First I worked from the old Angel/EMI LP's, the original stateside release. Then I presented the better quality vinyl reissue through EMI in its HMV Greensleeve line. After that came the CD transfer of this wonderful recording which came out in 2002 through EMI Classics. EMI brought it out a second time on two compact discs in 2011. I draw upon that latest CD reissue in today's broadcast.
The singers put in what critics consider the definitive portrayals of their roles in Delius' setting of Gottfried Keller's story about the ill-fated love shared by a Swiss peasant boy and girl. Heard as Sali is tenor Robert Tear, opposite soprano Elizabeth Harwood as his beloved Vrenchen. The mysterious Dark Fiddler is baritone John Shirley-Quirk.

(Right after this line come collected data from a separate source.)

boron nitride (BN) in P$\bar{6}$m2, at 1.5 GPa by GFN1-xTB (tight binding) → average volume per atom 9 Å^3/atom [lab value: BN (F-43m) at ambient pressure: volume 5.91 Å³/atom (diffraction)]
Si2GeSn in P-4m2, -3% uniaxial strain along [001], other dimensions held by DFT (LDA) (remark: doubtful: the gap is so narrow that the bands may be crossed or inverted) → computed E$_{gap}$ 0.1 eV
Ge$_{2}$Ga$_{2}$O$_{5}$ in P$\bar{3}$m1 by rev-vdW-DF2 → lowest q = 0 optical phonon frequency ν$_{opt}$ (minus sign if imaginary) -157.8 cm-1
RhCo4Ag in P-6, +4.5% biaxial strain in the (10-10) plane by DFT (r2SCAN) → net spin moment 1.5 μ_B/atom
Ga4BAs2Sb3 in R3m by PET-MAD-S 1.6 (machine-learned potential) → lowest q = 0 optical phonon frequency ν$_{opt}$ (minus sign if imaginary) 40.00 cm-1
As$_{2}$SeTe$_{2}$ in R$\bar{3}$m by PET-OMat-S+D3(BJ) (machine-learned potential) (remark: without LO-TO splitting) → highest optical phonon frequency at Γ 229 cm-1
ordered K$_{0.5}$Na$_{0.5}$TaS$_{3}$ in P4/mmm by DFT (r2SCAN) → E$_{f}$ -1.1 eV atom⁻¹
β-tin selenide by DFT (LDA) → E$_{f}$ -0.4 eV atom⁻¹ [lab value: formation enthalpy -94.5 kJ/mol (β, 298 K)]
Sr3CdIrO6 in R-3c, -1.6% biaxial strain in the (0001) plane by DFT (LDA) → net spin moment 0.1 μ_B/atom
ordered Sn$_{0.25}$Ge$_{0.75}$ in P3m1 by SCAN (remark: doubtful: it includes the strain energy of another functional's geometry) → E$_{f}$ 0.1 eV atom⁻¹
wurtzite gallium antimonide in P6$_{3}$mc, on the lattice of AlSb by hybrid DFT (HSE06) → computed E$_{gap}$ 0.4 eV [lab value: GaSb (P63mc): band gap 0.84 eV (nanostructure, monochromated valence EELS onset)]
K4ClBr3 in Cmmm, on the lattice of Tl4ClBr3 by DFT-PBE → computed direct band gap 3.996 eV
vacancy-ordered double perovskite cesium tellurium chloride by PET-MAD-S 1.6 (machine-learned potential) → average volume per atom 33 Å^3/atom [lab value: volume 31.65 Å³/atom (diffraction)]
Cd$_{5}$Pb$_{3}$Te$_{8}$ in Cm by DFT-PBE → directional harmonic mean hole mass ⟨1/m$_{h}$*⟩⁻¹ 0.661 m₀
fluorite-type nickel disilicide, -1.2% biaxial strain in the (001) plane by DFT (LDA) → lowest q = 0 optical phonon frequency ν$_{opt}$ (minus sign if imaginary) 315.2 cm-1
rock-salt TiC in Fm-3m by rVV10 → bulk modulus 247 GPa [lab value: bulk modulus 242 GPa (rock-salt)]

Simulation summary

PtMo₂Ti₃ [P4/mmm] / PET-OMat-S (machine-learned potential) / bulk modulus: 175 GPa
Zr2CuAg3Si4 [C222] / PET-OMAD-S (machine-learned potential) / bulk modulus: 134 GPa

{"compound": "Hf₂ZrSTe₃Se₂", "space_group": "Cm", "method": "optB88-vdW", "remark": "doubtful: it includes the strain energy of another functional's geometry", "formation energy [eV/atom]": -1.24}
{"compound": "LiB₂C₄", "space_group": "Amm2", "method": "DFT (PBEsol)", "density of states within about 0.4 eV of the Fermi level [states/eV per atom]": 0.212}
{"compound": "CdPdO₂", "space_group": "Pmna", "method": "DFT (PBE)", "formation energy [eV/atom]": -0.70}
{"compound": "CoCu", "space_group": "C2/m", "system": "(100) surface, 16.2 Å film", "method": "r2SCAN meta-GGA", "density of states within about 0.2 eV of the Fermi level [states/eV per atom]": 0.598, "spin polarisation near the Fermi level [%]": -51.23, "largest spin moment on one atom [μB]": 1.893}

Rb2PoBr6 (Fm-3m), Sb substituting for Po, 1 in 4
functional: DD-RSH-CAM
remark: doubtful
calculated widest gap near the Fermi level: 1.691 eV

Ti2SnN (P63/mmc), Pb_Sn center, site fraction 1/8
functional: r2SCAN+SOC
density of states within about 0.4 eV of the Fermi level: 0.622 states/eV per atom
Simulation summary

[r²SCAN+rVV10] P6/mmm YCu5(10-10)/Cmce KO(111) interface (remark: this method failed a lab check: work of separation): interfacial work of separation = 2.55 J/m²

Computed values

DFT-r2SCAN run on CaCuSi in I4₁md finished: formation energy = -0.42 eV/atom
r2SCAN+rVV10 run on Nb₄WSe₁₀ in R3m finished: formation energy = -0.92 eV/atom
r2SCAN+rVV10 run on Fr₂InGaCl₆ in Fm-3m finished: formation energy = -1.74 eV/atom
r2SCAN+rVV10 run on C₂₀H₂₄N₄O₆ in P-1 finished: formation energy = -0.30 eV/atom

DFT results

Crystal	Space group	Case	Theory	Remark	Result
CaCu2O3	Pmmn	(100) surface, 4.1 Å film	DFT-HSE06	doubtful: this k-mesh is coarse for a metal	electron affinity 4.2 eV
PuRh3	Pm-3m	(111) surface, 6.8 Å film	DFT-HSE06	-	N(E) within ~0.2 eV of EF 0.932 states/eV per atom
trigonal Ba2F6Mg	P-3m1	(10-10) face, d_slab = 5.0 Å	DFT-HSE06	-	mean NN distance 2.152 Å; slab thickness between the outermost nuclei 3.371 Å; minimum atomic pair distance r_min 1.957 Å
Pd8Te	I4/mmm	-	r²SCAN+SOC	doubtful: it includes the strain energy of another functional's geometry	formation enthalpy -0.1 eV/atom
tetragonal actinium oxybromide (AcOBr)	P4/nmm	(101) face, d_slab = 11.1 Å	HSE12s	-	calculated Eg 4.1 eV
monoclinic La3Pd4Zn4	C2/m	germanium substituting for zinc (GeZn), 1 of 12 replaced	BEEF-vdW	doubtful: it includes the strain energy of another functional's geometry	energy of substitution -0.3 eV
cubic Se3Sn4Te	Pm-3m	-	DFT-PBEsol	-	formation enthalpy -0.4 eV/atom
Bi3SbS6	-	(110) film, about 8 Å thick (on the ordered crystal's own axes), with O for the outermost S	HSEsol	-	calculated smallest direct gap 1.706 eV
Al2Ba3GeSi	-	slab cut parallel to the (100) plane, ca. 11 Å thick, in the ordered crystal's own setting, outermost Al sites occupied by Cd	DFT-r2SCAN	-	N(E) within ~0.2 eV of EF 0.704 states/eV per atom
hexagonal GaNiTi	P-62m	(10-10) face, d_slab = 5.8 Å	SevenNet-0 (machine-learned potential)	-	surface energy γ 1.8 J m-2
tetragonal As4BeMgSi2	I-4	antimony substituting for silicon (SbSi) (site 2 of 2), 1 of 16 replaced	r²SCAN+SOC	doubtful: it includes the strain energy of another functional's geometry	energy of substitution 1.4 eV
cubic PtTi3	Pm-3n	molybdenum substituting for platinum (MoPt), 1 of 8 replaced	DFT-HSE06	-	energy of substitution 3.5 eV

| Compound | Space group | Method | Remark | Formation energy referenced to the Fm3̄m phases of K₂ReI₆ and K₂ReCl₆ [meV per atom] |
|---|---|---|---|---|
| K2ReI3Cl3 | Fmm2 | r²SCAN | doubtful: it includes the strain energy of another functional's geometry | 23.27 |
Simulation summary

r²SCAN gives Fe3Br6Cl2 (space group P1) an atomic volume of 28.3 Å³/atom.
r²SCAN predicts that tetragonal Ru2EuSb2 (space group #139) has an atomic volume of 22.0 Å³/atom.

InCr2Ti3N4 [P63/mmc], neutral In vacancy / r2SCAN / change of the net moment by a vacancy 0.00 μB
monoclinic Na₄Mg₃CdH₁₂ [P2₁/c, monoclinic] / HSE06 / calculated band gap with spin-orbit coupling 3.25 eV
Si4O7Te [Cmc21] / r2SCAN / density 2.12 g/cm³ / energy above competing phases 54 meV/atom / cohesive energy 6.01 eV/atom
monoclinic ZnTeO₄ [P2/c, monoclinic] / HSE06 / calculated least direct gap 3.03 eV / calculated band gap with spin-orbit coupling 2.72 eV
Calculated properties

When CuAlGeTe4 (I-4) is calculated with HSE06+D3, the computed smallest direct gap is 1.49 eV, the computed E_gap with SO coupling is 0.45 eV, the mass density is 5.77 g cm⁻³ and the energy relative to competing phases is 7 meV atom⁻¹.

Computed values

compound	system	functional	remark	result
amorphous multicomponent oxide with In, Ga and Zn cations in a mole ratio of 3:1:2	O atom (bonded to 3 In and 1 Ga; 3.26 Å from the defect) at an O vacancy holding one H (charge +1; as H on metal; the missing O was bonded to 2 In, 1 Ga and 1 Zn; nearest metals In at 2.0 Å, In at 2.2 Å, Ga at 2.3 Å, Zn at 2.9 Å and Ga at 3.3 Å)	r²SCAN	such values missed their lab check; a learned potential made the glass; the sign means little, as η is near 1	quadrupole coupling C_Q of ¹⁷O 3.48 MHz; field-gradient asymmetry η 0.98
a-In-Zn-O (cation ratio In:Zn = 1:5)	O atom (bonded to 4 Zn at 1.93 to 2.07 Å), melt-quench model no. 2, without defects	r²SCAN	such values missed their lab check; a learned potential made the glass	quadrupole coupling C_Q of ¹⁷O -1.39 MHz; field-gradient asymmetry η 0.70
a-In-Ga-O (cation ratio In:Ga = 3:1)	O atom (bonded to 4 In; 3.46 Å from the defect) at interstitial H (charge -1; as a hydroxyl; nearest metals Ga at 2.5 Å, Ga at 2.5 Å, In at 2.5 Å, In at 2.6 Å and In at 2.7 Å)	HSE06 on r²SCAN geometries	such values missed their lab check; a learned potential made the glass; metals trap two of the electrons, and in HSE06 such forms are almost never as stable as charge +1	quadrupole coupling C_Q of ¹⁷O 5.14 MHz
amorphous multicomponent oxide with In, Ga and Zn cations in a mole ratio of 1:3:6	O atom (bonded to 1 Ga and 3 Zn; 3.62 Å from the defect) at interstitial H (charge -1; as H on metal; nearest metals Zn at 1.6 Å, Zn at 1.7 Å, Zn at 2.7 Å, Zn at 3.0 Å and Zn at 3.0 Å)	LAK on r²SCAN geometries	such values missed their lab check; a learned potential made the glass; usually not the lowest form at this charge	quadrupole coupling C_Q of ¹⁷O -2.97 MHz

Calculated properties

formula & space group & system & functional & volume [Å3/atom] & measured \\
\hline
CdZn4SSe4 & R3m & - & HSE12s & 23.6 & - \\
orthorhombic ordered RbAuSe0.5Te0.5 & Amm2, no. 38 & - & DFT (LDA) & 32.1 & - \\
Ag2SiS3 & Cc & - & DFT-HSE06 & 21.5 & - \\
rhombohedral Sr2BiSbO6 & R-3, no. 148 & at 2 GPa & CHGNet 0.3.0 (machine-learned potential) & 15.0 & - \\
rhombohedral Y2S3 & R-3c, no. 167 & - & GAM & 25.7 & Y2S3 (P21/m): volume 23.57 Å³/atom (293 K, diffraction) \\
cubic CsLiSO4 & F-43m, no. 216 & - & AM05 & 17.3 & CsLiSO4 (Pnma): volume 16.19 Å³/atom (diffraction) \\
Sn3GeO8 & P-4m2 & - & PET-OMAD-S (machine-learned potential) & 12.9 & - \\
orthorhombic LaZnAl2Ge & Fmm2, no. 42 & - & optB88-vdW & 20.6 & - \\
First-principles data

| Formula | Space group | System | Functional | Remark | Result |
|---|---|---|---|---|---|
| AgGaI4 | I-4 | at 3 GPa | WC | - | volume per atom 32 Å^3/atom |
| calcium zirconium oxide (CaZrO₃) | R3̄, #148 | - | PBEsol | - | CBM effective mass 1.82 m_0 |
| ordered SrGaAlTe₀.₅S₃.₅ | Cm, #8 | +2.4% [100] uniaxial strain | r2SCAN | doubtful: two programs disagree under PBEsol | longest S–X distance (X = first-shell neighbor) 2.306 Å |
| CsYIn2I2Br4 | P1 | - | HSE06 | doubtful: it includes the strain energy of another functional's geometry | mixing energy relative to CsYIn₂Br₆ and CsYIn₂I₆ in the R3 structure 11.68 meV per atom |
| Rb2CdF4 | I4/mmm | - | PET-MAD-S 1.6 (machine-learned potential) | - | isotropic shear modulus μ (Hill approximation) 17.94 GPa; Young's modulus E in the Hill approximation 47.33 GPa; elastic constant C11 86.70 GPa; elastic constant C12 18.25 GPa; elastic constant C13 26.24 GPa; elastic constant C33 77.76 GPa |
| TlPbTeBr | R3m, #160 | - | rSCAN | doubtful | CBM effective mass 0.23 m_0 |
| Cu-In-Sn compound Cu₆InSn | Fm3̄m, #225 | - | PBEsol | - | resistivity ρ at 300 K 6 μΩ-cm |
| Mg-Ni-Pt-Zn compound MgNiPtZn | F4̄3m, #216 | - | PBEsol | without LO-TO splitting | maximum zone-center phonon frequency (no LO-TO splitting) 321 cm⁻¹ |
| ordered Ti₀.₅Hf₀.₅Ir | P4/mmm, #123 | - | PBEsol | - | softest optical mode frequency at q = 0 (negative if unstable) 83.66 cm⁻¹; basal-plane resistivity due to electron-phonon scattering at 300 K 22.78 μΩ-cm; phonon-limited electrical resistivity ρ_c at 300 K 21.46 μΩ-cm; λ 0.547; electron MFP at 300 K 5.945 nm |
| MgAg₂GeSe₄ | I4̄2m, #121 | keeping the MgAg₂SnSe₄ lattice | PBEsol | - | theoretical band gap 0.0 eV |
| ordered Ta₀.₅Nb₀.₅F₄ | Cmmm, #65 | - | r2SCAN+D3(BJ) | doubtful | cell length b 7.880 Å |
| Ta-Rh-Ru compound TaRh₂Ru | P4/mmm, #123 | keeping the TaRh₂Ni lattice | rSCAN | - | theoretical band gap 0.0 eV |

There will be time remaining this late Summer afternoon for other recordings of Delius' large scale compositions for orchestra and chorus, notably Sea Drift (1903), his setting of the verse of Walt Whitman. (That, too, is a Delian masterpiece. ) A special feature of my Delius program for this year will be his songs, some of them never previously recorded, as set forth in Volume One of The Complete Delius Songbook. British baritone Mark Stone interprets them, with Stephen Barlow accompanying him on piano. 217 Records released Volume One in 2010 with the blessing of the Delius Society.
217/Stone Records is an independent label specializing in alternative rock, jazz and spoken word. It is headquartered in Ashford, Connecticut.